THE football authorities have a highly principled position about keeping politics out of football. Highly principled that is unless it’s the right type of politics: their politics.

Celtic, for example, have been fined numerous times. Once for the heinous crime of fans flying a Palestine flag at a match. Another for comparing IRA hunger-striker Bobby Sands with Scottish nationalist icon William Wallace and asking the question, ‘Who’s the terrorist and who is the freedom fighter?’ Clearly, politics is to be kept out of football.

However, when it comes to taking the knee and celebrating Black Lives Matter, it appears that all bets are off. And fans across the leagues have been watching their players on television, week after week, take the knee to this campaign.

The taking of the knee was always controversial, at least it was if you lived outside the luvvie bubble of sports journalism and the football authorities.

Talking to fans, from the outset there was opposition to both the act of taking the knee and the BLM campaign group itself. Indeed, I suspect the football authorities used the fact that there were no fans in the ground to start this knee taking performance. And then the fans came back, including Millwall fans, who booed the knee taking, and the cosy bubble was suddenly burst.

Of course, there was shock and outrage from pundits, and the Millwall fans were depicted as racists. For their part, the fans explained that they were simply expressing their opposition to the extremist ideology of BLM, a movement that has now spawned a political party.

Interestingly, three days later Millwall had another game. This time the players stayed on their feet and held a banner opposing discrimination, rather than celebrating BLM, and the same “racist” fans applauded.

Some commentators have argued that the taking of the knee by players is a matter of freedom of expression. One particular columnist, with no sense of irony, or grasp of reality, argued that “taking the knee is a voluntary act by free citizens”.

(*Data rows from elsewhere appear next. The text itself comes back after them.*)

Machine-learning estimates for known or invented materials (not first-principles results)

ML-r²SCAN+rVV10 with HSE06 band edges run on ZrSiSe/GaSe monolayer junction (remark: this method failed a lab check) finished: electron barrier = 1.60 eV
ML-r²SCAN+rVV10 with HSE06 band edges run on monolayer PtSe2 on Sc(0001) (remark: this method failed a lab check) finished: electron barrier = 1.38 eV
ML-r²SCAN+rVV10 with HSE06 band edges run on Co (10-10)/SnS2 monolayer junction (remark: this method failed a lab check) finished: electron barrier = 0.72 eV
ML-r²SCAN+rVV10 with HSE06 band edges run on monolayer WSSe (Se side down) on Cu3Au(111) (remark: this method failed a lab check) finished: electron barrier = 0.91 eV
ML-r²SCAN+rVV10 with HSE06 band edges run on PtTe/PdS2 monolayer junction (remark: this method failed a lab check) finished: electron barrier = 0.83 eV
ML-r²SCAN+rVV10 with HSE06 band edges run on RhTe2/WSe2 monolayer junction (remark: this method failed a lab check) finished: electron barrier = 1.26 eV
ML-r²SCAN+rVV10 with HSE06 band edges run on monolayer arsenene on VTe2 (remark: this method failed a lab check) finished: electron barrier = 1.19 eV
ML-r²SCAN+rVV10 with HSE06 band edges run on monolayer SnSe on HfTe2 (remark: this method failed a lab check) finished: electron barrier = 1.44 eV
ML-r²SCAN+rVV10 with HSE06 band edges run on CuZn (110)/MoTe2 monolayer junction (remark: this method failed a lab check) finished: electron barrier = 0.49 eV
ML-r²SCAN+rVV10 with HSE06 band edges run on PdBi2/PtTe2 monolayer junction (remark: this method failed a lab check) finished: electron barrier = 0.54 eV
ML-r²SCAN+rVV10 with HSE06 band edges run on Sb (01-12)/α-In2Se3 monolayer (octahedral In down) junction (remark: this method failed a lab check) finished: electron barrier = -0.41 eV
ML-r²SCAN+rVV10 with HSE06 band edges run on Al (111)/SnSe monolayer junction (remark: this method failed a lab check) finished: electron barrier = 0.62 eV
ML-r²SCAN+rVV10 with HSE06 band edges run on Cd (10-10)/ZrSe2 monolayer junction (remark: this method failed a lab check) finished: electron barrier = 0.23 eV
ML-r²SCAN+rVV10 with HSE06 band edges run on Ru (11-20)/SnSe2 monolayer junction (remark: this method failed a lab check) finished: electron barrier = 0.32 eV
ML-r²SCAN+rVV10 with HSE06 band edges run on Os (10-10)/GaTe monolayer junction (remark: this method failed a lab check) finished: electron barrier = 0.85 eV
ML-r²SCAN+rVV10 with HSE06 band edges run on monolayer Sb2Te3 on NiAl(110) (remark: this method failed a lab check) finished: electron barrier = -0.26 eV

The reality for players is that there is an immense amount of moral pressure being placed upon them to take the knee, by the modern elites, the football authorities, and the clubs. And given the hysterical reaction to the Millwall fans booing, I can’t say I blame them for, on mass, bowing down to this new dogma of identity politics and anti-racism.

Others have argued that the knee-taking is not really about Black Lives Matter, indeed that it is not political at all, but merely an expression of solidarity and an opposition to the terrible discrimination that black players once suffered.

I think there is some truth to this, but it doesn’t fully explain why the BLM tag was needed in a sport that has been overloaded with anti-racist campaigns and awareness raising for two decades. There clearly is some kind of link between the BLM movement and football's BLM even if it is not that clear exactly what it is.

But I also think that there is something in the argument that the anti-racist campaigning in football is not political, because in many respects it is more like a religion than politics.

It is more like a religion in the sense that anti-racism in football has become a dogma, a slogan, a sermon, a kind of incantation that we the plebs are encouraged to repeat, time after time after time.

If you watch football, you’ll have grown used to the subliminal messages that flash on the screen telling us to “Say no to racism”. We’ve grown used to the captain’s armbands, the billboard flashing around the ground, even to international captains reading scripted anti-racist messages before World Cup games.

But when you keep preaching at people and shouting in the faces of fans in this way, every now and again, don’t be surprised if they shout back. After all, in a free society, this is the least we should expect from people who are still able to voluntarily act as free citizens.